Our source could not confirm whether any member of the Jammeh family has traveled to Malabo to escort the corpse.
Meanwhile the APRC National Mobiliser Yankuba Colley has confirmed to The Standard that the burial will take place on Sunday in Bujinga, her native village.
Colley also said he has no idea whether any family member will be escorting the corpse.
Meanwhile, the APRC deputy spokesperson and press secretary, Dodou Jah said they have gathered from social media that Ecowas is involved in the arrangement to bring Asombi’s body from Equatorial Guinea.
However government spokesman Ebrima G Sankareh yesterday told The Standard that the government is not aware of any involvement of Ecowas or any other international organization or diplomat in the repatriation of the body. “As far as government is concerned, Asombi was a Gambian who has a right to be buried in her homeland and President Barrow has immediately consented to her wish to be buried in The Gambia and that’s all,” he said.
Since the old woman passed away last week, opinions among Gambians mainly on social media have been widely divided as to whether her remains should be allowed in the country, given the fact that her son Jammeh had refused entry to at least three remains of prominent Gambians who died abroad. They were Buba Baldeh, Foday Makalo and the 1981 coup leader Kukoi Samba Sanyang.

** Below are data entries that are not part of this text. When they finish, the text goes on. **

Computed values

* Zr5Sn3S in P63/mcm, (10-10) surface: r2SCAN meta-GGA E_surf 1.67 J/m^2
* TmNiC2 in Amm2: r2SCAN meta-GGA mass density 9.03 g/cm³, formation energy with respect to competing phases -70 meV per atom, electronic DOS g(EF) 0.23 per eV per atom
* AlHS in Pnnm: HSE06 hybrid DFT calculated minimum direct band gap 4.42 eV
* wurtzite-derived Mg2N3P(010) surface: r²SCAN+rVV10 E_surf 1.81 J/m^2
* BiCu16B15Se32 in I-4: r²SCANh volume 17.5 Å3/atom
* CGeTi2 MAX phase: r2SCAN meta-GGA net magnetic moment μ 0.00 Bohr magnetons per atom
* CaGeLi2O4(110) surface in I-42m, #121: r²SCAN+rVV10 semilocal ionization energy 5.15 eV, χ (semilocal DFT) 0.12 eV
* K2NiF4-type Ca2O4Si: r2SCAN meta-GGA net magnetic moment μ 0.00 Bohr magnetons per atom
* Sc2Zr2Co2In5 in P2/m, (001) surface: RPBE RPBE ΔE_ads(*H) -0.54 eV, RPBE ΔE_ads(*N) -0.55 eV, RPBE adsorption energy of H relative to that of N 0.01 eV
* I5InPb2 in I4/mcm, #140: r²SCAN+rVV10 net magnetic moment μ 0.00 Bohr magnetons per atom
* IrNTi3 in Cmcm, #63: r2SCAN meta-GGA B0 217 GPa
* Cs3ScSe3 in P21/c: HSE06 hybrid DFT calculated minimum direct band gap 3.36 eV, calculated SOC-corrected band gap 3.20 eV
* BeMgP4Sn2(110) surface in I-4, #82: r2SCAN meta-GGA E_surf 0.86 J/m^2
* InGa3O6 in Cm: r²SCAN, without spin-orbit coupling, over all directions effective mass of electrons 0.25 m_e
* MnPt6Zn5(010) surface in Cmmm, #65: r2SCAN meta-GGA E_surf 1.78 J/m^2
* Cu3Ni7 in C2/m, #12: DFT (PBEsol) volume 10.6 Å3/atom
* AsCu3 in Pm-3m, #221: r2SCAN meta-GGA volume 12.7 Å3/atom [measured: AsCu3 (P-3c1): volume = 13.48 Å³/atom (diffraction)]
* CdCu2S2SnTe2 in C2, #5: r²SCAN+rVV10 mass density 5.62 g/cm³, formation energy with respect to competing phases 36 meV per atom, E_coh 3.39 eV atom⁻¹
* NNb3Si in Cmcm, #63: r2SCAN meta-GGA net magnetic moment μ 0.00 Bohr magnetons per atom
* Ce2Co12Si7 in P-6, #174: r2SCAN meta-GGA net magnetic moment μ 0.23 Bohr magnetons per atom
* BrClNa2 in R-3m, #166: r²SCAN+rVV10 formation energy from the elements -1.97 eV atom⁻¹
* MgO16Zn15 in Cm, #8: r²SCANh formation energy from the elements -1.74 eV atom⁻¹
* Ag2ZnSiS4 in Pc, carriers: electrons: HSE06 hybrid DFT effective mass m* of electrons along the axis of smallest mass from the HSE06 hybrid functional 0.22 m_e, me* (HSE06, heaviest direction) 0.25 m_e, assured electron density-of-states effective mass (HSE06) 0.23 m_e, n-type Fermi surface complexity factor Nv*K* from HSE06 1, assured electron Fermi-surface complexity factor Nv*K* at the HSE06 level 1, minimum same-k energy spacing from the lowest conduction band to the next near the conduction band minimum in HSE06 1.1 eV
* inverse spinel O4SnZn2 in Imma, #74: r²SCAN+rVV10 shear modulus 65 GPa, Young's modulus 173 GPa
* GaIn3O6 in Ia-3, #206, nonmagnetic calculation: r2SCAN meta-GGA calculated minimum direct band gap 1.84 eV
* BaNiSn3 in I4mm, #107: r2SCAN meta-GGA net magnetic moment μ 0.00 Bohr magnetons per atom
* Cd2Y13 in P-1, #2: r²SCAN+rVV10 (remark: the magnetic order is undecided) maximum local magnetic moment 0.25 μ_B, μ0M 0.00 T, unsigned degree of spin polarisation at EF 0.00 %, ferromagnetic stabilization energy relative to the lowest competing magnetic order -1 meV per magnetic atom
* In16S48Sc15V in P1, #1: HSE06+D3 volume 22.2 Å3/atom
* Ce2ZnBi4 in P-4m2: r²SCAN+rVV10 maximum local magnetic moment 1.03 μ_B, μ0M 0.00 T, unsigned degree of spin polarisation at EF 5 %, ferromagnetic stabilization energy relative to the lowest competing magnetic order -8 meV per magnetic atom
* Cd16ReSi15N32 in P1: r2SCAN meta-GGA (remark: the magnetic order is undecided) maximum local magnetic moment 0.56 μ_B, μ0M 0.02 T, unsigned degree of spin polarisation at EF 77 %, ferromagnetic stabilization energy relative to the lowest competing magnetic order 0.0 meV per magnetic atom
* PtSi64 in R-3m, #166, Ag in an interstitial position (Ag_i): a hydrogen-like model (on r²SCAN's band mass) (remark: a hydrogen-like estimate) donor transition level below the conduction band minimum 0.03 eV, energy separation between the deepest defect level and the nearest band edge 0.03 eV
* RbAu2Bi4 in P42/mnm, (100) surface: r2SCAN meta-GGA *OH adsorption energy ΔE from r2SCAN -0.06 eV, *OOH adsorption energy ΔE from r2SCAN 3.29 eV, E_ads(OH) − E_ads(OOH) (r2SCAN) -3.354 eV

DFT results

DFT-PBEsol run on tetragonal ZrO2, Mn_Zr, 1-in-8 replacement finished: substitution energy = 6.42 eV
DFT-HSE06 run on titanium platinum germanide Ti6PtGe2 in P-62m, No. 189 (remark: doubtful: it includes the strain energy of another functional's geometry) finished: formation energy = -0.67 eV per atom
DFT-PBEsol run on Nb5B2P in I4/mcm, No. 140 finished: elastic constant C33 = 431.6 GPa, elastic constant C44 = 180.8 GPa, Poisson's ratio (Hill average) = 0.221
vdW-DF3-opt2 run on Ba-Sr-Ca compound BaSr2Ca4 in P3m1, No. 156 finished: density of states within about 0.4 eV of the Fermi level = 1.462 states/eV per atom
SevenNet-0 (machine-learned potential) run on Cs2AgPbBr6 in I4/m finished: formation energy = -1.25 eV per atom
DFT-HSE06 run on Sc3Cu2Al in P4/mmm (remark: doubtful: it includes the strain energy of another functional's geometry) finished: formation energy = -0.37 eV per atom
BEEF-vdW run on ruthenium germanide Ru3Ge7 in Im-3m, No. 229, Vac_Ge× (7-fold site), supercell size: 40 atoms finished: density of states within about 0.4 eV of the Fermi level = 0.402 states/eV per atom
vdW-DF2 run on barium strontium calcium telluride Ba2SrCaTe4 in P2/m, No. 10, As_Te (next to 3 Ba, 2 Ca and 1 Sr), As doping level: 4.17% finished: net spin moment of the cell = 0.997 μB, largest spin moment on one atom = 0.587 μB
optB86b-vdW run on Ru2GeSi in Fm-3m, No. 225 finished: density of states within about 0.4 eV of the Fermi level = 0.203 states/eV per atom
MACE-MPA-0 (machine-learned potential) run on Rh-Pt-Cu-Ni compound RhPt2Cu2Ni3 in C2/m, No. 12 finished: bulk modulus = 200 GPa
WC run on Cu-Sn compound Cu8Sn in I4/mmm, No. 139, (001) surface plane, 5.6 Å thick film finished: work function = 4.29 eV
DFT-r2SCAN run on Fe-Co-Ni compound Fe2CoNi3 in Cmmm, No. 65, (100) surface plane, 3.5 Å thick film finished: surface energy = 2.54 J/m²
SevenNet-l3i5 (machine-learned potential) run on sodium titanium fluoride Na2TiF6 in P-31m, No. 162, Ti_Na×, vs. pure elements, 27 atoms/cell finished: formation energy = 1.37 eV
DFT-HSE06 run on Rb2PdCl3I in Amm2, (110) surface, 8.2 Å film finished: computed band gap = 2.69 eV
DFT-HSE06 run on rubidium actinium indium bromide RbAcIn2Br6 in R3, No. 146, Tl_In (site 1 of 2), 1-in-6 replacement finished: computed widest gap near the Fermi level = 4.022 eV, computed gap between filled and empty levels = 4.022 eV
DFT-PBEsol run on RhPd4 in R-3m, (10-11) surface, 9.4 Å film finished: surface energy = 2.07 J/m²
PBEsol+DMFT run on Co-Ni-Al compound Co2NiAl in I-4m2, No. 119 finished: computed band gap = 0.00 eV
DFT-r2SCAN run on Ag-Cu compound Ag8Cu in R-3, No. 148, (0001) surface plane, 20.8 Å thick film finished: work function = 4.34 eV
DFT (LDA) run on Sn2Ge2SeTe3 in Cm finished: volume = 26.9 Å³ per atom
DFT-r2SCAN run on strontium iron cobalt silicide SrFeCoSi2 in I-4m2, No. 119, (100) surface plane, 7.9 Å thick film finished: computed band gap = 0.00 eV
DFT-HSE06 run on orthorhombic ZnGeN2, Be_Zn, 1-in-8 replacement (remark: doubtful: it includes the strain energy of another functional's geometry) finished: substitution energy = -1.18 eV
r2SCAN+rVV10 run on CaZnIn in P-62m, (10-10) surface, 12.6 Å film finished: computed band gap = 0.00 eV
DFT-PBEsol run on tungsten thallium oxide WTlO4 in Cmmm, No. 65 finished: volume = 13.7 Å³ per atom
PET-OMat-S (machine-learned potential) run on rubidium scandium sulfide RbScS2 in R-3m, No. 166 finished: formation energy = -1.72 eV per atom
DFT-PBEsol run on Mg-Co compound Mg4Co in C2/c, No. 15 finished: volume = 19.3 Å³ per atom
DFT-r2SCAN run on Sc-Ag-Ga compound Sc8AgGa2 in C2/m, No. 12 finished: elastic Debye temperature = 295.1 K
DFT-HSE06 run on Al2Ga2As3Sb in Cmm2, No. 35, Vac_As× (site 1 of 2), vs. pure elements, 32 atoms/cell (remark: doubtful: it includes the strain energy of another functional's geometry) finished: formation energy = 3.73 eV
PBEsol+DMFT run on Fe-Rh-Pt compound Fe4RhPt in P2/m, No. 10 finished: computed band gap = 0.00 eV
GFN1-xTB (tight binding) run on Mo3TiS6Se2 in Pm, No. 6, Ti_Mo× (site 3 of 3), supercell size: 24 atoms (remark: doubtful: it relaxed to a cell whose proportions differ from the given one's by over 8%) finished: density of states within about 0.4 eV of the Fermi level = 0.686 states/eV per atom
LC-ωPBE run on Fr2MgS2 in Ibam finished: computed band gap = 7.99 eV
DFT-PBEsol run on Cr-Ir compound CrIr3 in Pm-3m, No. 221, (311) surface plane, 4.6 Å thick film finished: density of states within about 0.2 eV of the Fermi level = 1.143 states/eV per atom, spin polarisation near the Fermi level = 11.12 %, largest spin moment on one atom = 1.438 μB
DFT-HSE06 run on In-Bi compound InBi in P4/nmm, No. 129, P_Bi, 1-in-16 replacement finished: substitution energy = 0.48 eV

However, the Gambia government showed great magnanimity by sending a high level delegation to the family of the late president to express condolence and there is every indication that the Barrow administration has not objected to bringing the old woman’s remains back to be given the Gambian cultural rites for the dead.
Mathew Jallow, a prominent Gambian diasporan and critic of former President Jammeh, wrote on his Facebook that he disagrees with all those who’re not in support of bringing back the late Asombi Bojang for burial.
“We fought for twenty-two years to get rid of Yahya Jammeh and what he represented to Gambia, as a divisive and soulless human being. We cannot then turn around and behave like him. We are better than that as a country. I am, therefore, supportive of the magnanimity our government is showing to the world. We fought for change and must therefore represent change, not only through rhetorical embellishment, but substantively. The late Asombi Bojang was as much a victim of his son’s cruelty as we all were. And like all of us, she was powerless to stop the carnage being committed by her son. Sure Yahya Jammeh denied the burial, in Gambia, of three of the Gambia’s most outstanding exiles, Buba M Baldeh, Kukoi Samba Sagnia and Foday Makalo, and as painful as that is, we must learn not to replicate it,” Mr Jallow said.